Extract below:

Review: Enter the Void DVD

Enter the Void DVD cover
STUDIO:
MPI | DIRECTOR: Gaspar Noé | CAST: Nathaniel Brown, Paz de la Huerta, Cyril Roy, Olly Alexander
RELEASE DATE: 1/25/11 | PRICE: DVD $24.98, Blu-ray $29.99
BONUSES: deleted scenes, visual effects montage, trailer and poster gallery
SPECS: NR | 160 min. | Drama thriller | 2.35:1 widescreen | Dolby Digital 5.1 | English and Spanish subtitles

RATINGS (out of 5): Movie | Audio  | Video  | Overall

Enter the Void, by controversial filmmaker Gaspar Noé, is the hands-down winner of head trip of the year — a no-holds-barred psychedelic excursion into life (a decadent one), death and rebirth via the neon-lit world of Tokyo after dark.

Enter the Void movie scene

Life, death and rebirth are the colorful themes of Gaspar Noe's Enter the Void.

You might have thought that Noé’s previous film, the 2002 rape drama Irreversible, was difficult to watch. Well, this one is just as challenging, but ultimately rewarding for those willing to hurl themselves into the Void.

Nathaniel Brown (TV’s Boardwalk Empire) stars as Oscar and Linda, a brother and sister from America living on the edge in Japan. Oscar’s a seller and user of drugs and Linda works works as a stripper.

When a drug deal goes wrong and Oscar is killed, one thinks the film will then solely focus on Linda, and it essentially does. But — and it’s a big but — we begin to observe Linda and the goings-on around her through the freshly dead spirit of Oscar, which floats about Tokyo training a hazy, iridescent gaze on all. This afterlife experience comes to a climax after numerous psychedelic, sexual and violent episodes when Oscar’s spirit appears to be become one with his sister’s and he is reborn. Or at least, I think so.

Oscar’s spirit’s extended point-of-view journey in Enter the Void gives Noé a chance to razzle and dazzle audiences with all manner of camera movements, filters, color palettes, pull-focusing, editing techniques and lighting schemes. At points, the camera passes through walls and ceilings, floats high above nighttime Tokyo, and even enters other people’s bodies and heads).

End of Extract.

▶ Task to carry out
According to the review of Enter the Void, how much does the Blu-ray cost?

Given information below:

At the r2SCAN+rVV10 level, Ti3Ni2Si4 [C2/m] shows a formation enthalpy of -0.73 eV per atom. At the DFT-r2SCAN level, substitutional Fe on the Pt site in NiAs-type PtSn (1/16 substitution) (remark: doubtful) shows a total spin magnetic moment of the cell of 2.297 μB. At the GAM level, a (10-10)-oriented surface of YPt2Al [P63/mmc] (thickness t = 11.2 Å) (remark: doubtful: it includes the strain energy of another functional's geometry) shows a surface energy of 1.67 J/m². At the r2SCANh level, a neutral Al vacancy in Al3PO7 [R3m] (33-atom cell) shows a calculated largest E_g near the Fermi energy of 4.647 eV, a calculated energy gap between occupied and unoccupied states of 1.837 eV, a total spin magnetic moment of the cell of 3 μB and a max. atomic spin moment m_s of 0.688 μB. According to DFT-HSE06, Ta substituting for Ca in Ca2Al2O5 [Ima2] (1 in 8) has a calculated largest E_g near the Fermi energy of 2.855 eV, a calculated energy gap between occupied and unoccupied states of 2.080 eV, a total spin magnetic moment of the cell of 1 μB and a max. atomic spin moment m_s of 0.435 μB. At the DFT-r2SCAN level, the (010) surface of Ca2Pt2GaSn3 [Cm] (8.7 Å film) shows a D(E) averaged from about 0.2 eV below to about 0.2 eV above E_F of 0.369 states/eV per atom. According to DFT-PBEsol, a (001)-oriented surface of TiTaB3 [Cmcm] (thickness t = 9.2 Å) has a D(E) averaged from about 0.2 eV below to about 0.2 eV above E_F of 0.344 states/eV per atom. At the DFT-r2SCAN level, a neutral As-site vacancy in Pd7GaAs2 [I4/mmm] (30 atoms per supercell) shows a mean radial displacement of the defect's first coordination shell (positive outward) of -0.043 angstrom and a displacement d_max of the most displaced host atom of 0.120 angstrom. At the DFT-r2SCAN level, Sr9LaPd4In2 [P1] (middle dopant–dopant configuration) shows a d_min(La–La) of 4.378 angstrom. At the DFT-PBEsol level, substitutional Ga on the Ge site in Ti2GeO6 [C2/c] (1/4 substitution) shows a total spin magnetic moment of the cell of 1 μB and a max. atomic spin moment m_s of 0.155 μB. According to DFT-HSE06, Nb substituting for Ta in TaP [I41md] (10% Nb) has a calculated energy gap between occupied and unoccupied states of 0.000 eV. According to BEEF-vdW, the (11-20) surface of HgSbAs [P3m1] (21.8 Å film) (remark: doubtful: it includes the strain energy of another functional's geometry) has a surface energy of 0.23 J/m². At the DFT-r2SCAN level, a neutral Ta vacancy in TaFePt2 [I4/mmm] (36-atom cell, from the pure elements) shows a formation energy of 2.78 eV. At the PET-OMat-S (machine-learned potential) level, a neutral P antisite on the Te site in UPTe [I4/mmm] (30 atoms per supercell, pure elements as reference) shows a formation energy of 0.33 eV. At the PET-OMAD-S (machine-learned potential) level, LaPtAuGa2 [P4/nmm] (remark: without LO-TO splitting) shows a highest optical phonon frequency at Γ of 211 cm-1. According to DFT-r2SCAN, a neutral Pt-site vacancy in Nb2PtSi2 [C2/m] (30 atoms per supercell) has a mean radial displacement of the defect's first coordination shell (positive outward) of -0.184 angstrom and a displacement d_max of the most displaced host atom of 0.229 angstrom. At the DFT-r2SCAN level, substitutional Na on the Al site in C16 Al2Cu (25% Na doping) shows a lattice parameter a of 6.114 angstrom, a cell parameter along the c axis of 5.085 angstrom, a mean dopant-site bond length (CN = 15) of 3.036 angstrom and a relative change in volume per atom of 9.729 %. At the r2SCAN-L level, a neutral Al-on-Mg antisite in MgAu2ZnAl [P3m1] (30-atom cell, from the pure elements) (remark: doubtful: it includes the strain energy of another functional's geometry) shows a formation energy of 0.50 eV. According to r2SCAN+SOC, a (110)-oriented surface of Pd2Au8Ag [C2/m] (thickness t = 7.8 Å) has a D(E) averaged from about 0.2 eV below to about 0.2 eV above E_F of 0.291 states/eV per atom. At the HISS level, a sheet of neptunyl fluoride (NpO2F2) [R-3m] (thickness of 2 layers) shows a valence band maximum below the vacuum level of 10.99 eV. At the DFT (LDA) level, a neutral Co vacancy (6-fold site) in FeCo2 [R3m] (24-atom cell, Fe-rich) (remark: doubtful: it includes the strain energy of another functional's geometry) shows a formation energy of 1.45 eV. According to DFT-PBEsol, a (001)-oriented surface of ZrIr2Si [Cmcm] (thickness t = 13.8 Å) has an E_vac − E_F of 4.61 eV. At the DFT-HSE06 level, the (110) surface of SrLaCoH6 [F-43m] (5.1 Å film) shows a max. atomic spin moment m_s of 0.885 μB. At the DFT-PBEsol level, H8N2ClF [F-43m] shows a mean high-frequency relative permittivity of 2.734, a static refractive index n(0) averaged over directions of 1.653 and an optical birefringence (extraordinary minus ordinary) of 0.000. At the DFT-HSE06 level, a neutral Cl interstitial in MnNiCl6 [P-31m] (24-atom cell) shows a calculated largest E_g near the Fermi energy of 1.860 eV, a calculated energy gap between occupied and unoccupied states of 1.860 eV, a total spin magnetic moment of the cell of 16 μB and a max. atomic spin moment m_s of 3.859 μB. At the AM05 level, P substituting for Si (site 10 of 10) in SnSi10C [Pm] (1 in 40) shows a calculated energy gap between occupied and unoccupied states of 0.000 eV. At the DFT-HSE06 level, BaGaF5 [C2/c] shows a ρ of 4.075 g cm⁻³, an average nearest-neighbour interatomic distance of 1.986 angstrom, a lattice parameter a of 9.578 angstrom, a b of 7.018 angstrom, a cell parameter along the c axis of 8.029 angstrom and a conventional unit cell angle β of 114.2 °. At the rMS-RPBEl level, vanadium (V) [Im-3m] shows a D(E) averaged from about 0.4 eV below to about 0.4 eV above E_F of 1.627 states/eV per atom. At the BLYP level, a neutral C-site vacancy (next to 3 Mo and 3 Nb) in TaNbMo2C2 [P3m1] (24 atoms per supercell) shows a D(E) averaged from about 0.4 eV below to about 0.4 eV above E_F of 0.564 states/eV per atom. At the WC level, the (010) surface of SrMg5Pd2 [Immm] (12.2 Å film) (remark: doubtful: it includes the strain energy of another functional's geometry) shows a surface energy of 0.90 J/m². At the DFT (LDA) level, a (10-11)-oriented surface of BaBi2O6 [P-31m] (thickness t = 3.7 Å) shows a valence band maximum below the vacuum level of 6.34 eV. At the DFT-PBEsol level, the (110) surface of Y5PdCu4 [P4/mmm] (4.9 Å film) shows an E_vac − E_F of 3.15 eV.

End of Given information.

▶ Result for this task
$29.99